New Comet – C/2009 F6 (Yi-SWAN)
April 7, 2009 4 Comments
A new comet has been discovered that should be the brightest comet in the sky this month. Comet C/2009 F6 (Yi-SWAN) is a long-period comet which will pass within 1.27 AU of the Sun on May 7. The comet is currently around magnitude 8.5 making it bright enough to be seen in small telescopes. Right now the nearly Full Moon will make observing the comet difficult but in a few days the Moon will not be a problem for evening observers. The comet is located north of the Sun. For southern hemisphere observers, you are out of luck. For northern observers, the comet can be observed in both the evening and morning sky.
The below orbit diagram shows the position of the comet at perihelion. Note the high inclination (angle between the orbit of Earth and the comet) of 85 degrees. As a result, the comet is orbiting almost perpendicular to the orbit of the planets. Unfortunately, the comet is rather far from Earth. It has already come as close to Earth as it can at ~1.8 AU and will slowly move away with time.
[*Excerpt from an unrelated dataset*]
First-principles data

vdW-DF2 predicts that CsNdO2 (R-3m) (at 4 GPa) has a largest single-site spin moment (m_max) of 2.850 μB. AM05 predicts that Cu6AsN (Fm-3m) has a signed birefringence (nε − nω) of 0.000. MS0 predicts that SrCaCdAsSb (Cmc21) (uniaxial [100] strain of -1%) has an E_strained − E_unstrained of 0.768 meV atom⁻¹ and a stress along the uniaxial loading direction (positive for tension) of -0.797 GPa. PET-OMAD-S+D3(BJ) (machine-learned potential) gives Cd3Se2Te (C222) an enthalpy of formation of -0.40 eV atom⁻¹. r²SCAN predicts that Pb3Si2 (R-3m) has a theoretical density of 6.997 g/cc, a ⟨dNN⟩ of 2.623 angstrom, a lattice constant a of 4.471 angstrom, a lattice parameter c of 55.76 angstrom and an average of the 4 shortest interatomic distances from the Pb site of 2.820 angstrom. rVV10 predicts that VHfS4 (P-6m2) (remark: without LO-TO splitting) has a top zone-centre optical mode of 373 cm⁻¹. optB88-vdW gives Sb2O2Se (I4/mmm) (remark: without LO-TO splitting) a top zone-centre optical mode of 411 cm⁻¹. vdW-DF-cx gives SrCaAlNbO6 (F-43m) a me* of 0.82 m_0. HSE06 predicts that CuAu-ordered CuAlSe2 has a calculated lowest direct band-gap energy E_dir of 1.929 eV. In experiments on CuAlSe2 (chalcopyrite, I-42d), the band gap is 2.67 eV (298 K). SOGGA gives Zn6In2N (Fm-3m) (remark: without LO-TO splitting) a top zone-centre optical mode of 252 cm⁻¹. r²SCAN gives ScHf2N (Cmmm) (lattice fixed to that of ScTi2N) a density of states N(E) averaged over approximately EF ± 0.2 eV of 0.677 states/eV per atom, a Fermi velocity averaged over the Fermi surface of 3.994 10⁵ m/s, a free-carrier plasma energy averaged over all directions of 5.089 eV and a mean ρ0 × λ over crystal directions of 9.466 10⁻¹⁶ Ω m². HSE06 gives ZrIrPtAu (Pmmm) a cell volume per atom of 16.3 Å3/atom.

Currently the comet is located in Cassiopeia. It is moving to the east and will enter Perseus by mid-month. The comet should continue to brighten as it approaches perihelion and may be as bright as magnitude 8.0.
The comet was found by Dae-am Yi of Yeongwol-kun, Gangwon-do, South Korea on March 26. He noticed the obvious blue-green glow of a comet on 2 images he took with a Canon 5D digital camera and a 90-mm f/2.8 lens. According to a post on the MPML mailing list by Maik Meyer, this is the 1st comet discovered by and named for a Korean citizen in the modern age. There were first sightings of comet by Koreans in the 18th century before the comets were named for their discoverers.
The other discoverer was Robert Matson of Irvine, CA. Mr. Matson found the comet on a series of images taken with the SWAN instrument on the SOHO (Solar Heliospheric Observatory) spacecraft starting on March 29. The SWAN insturment images the entire sky for solar Lyman-alpha particles that are backscattered off of neutral hydrogen atoms. In this way, SWAN can monitor the activity of the far-side of the Sun. This instrument is also excellent at detecting the glow of hydrogan in the extended coma of comets.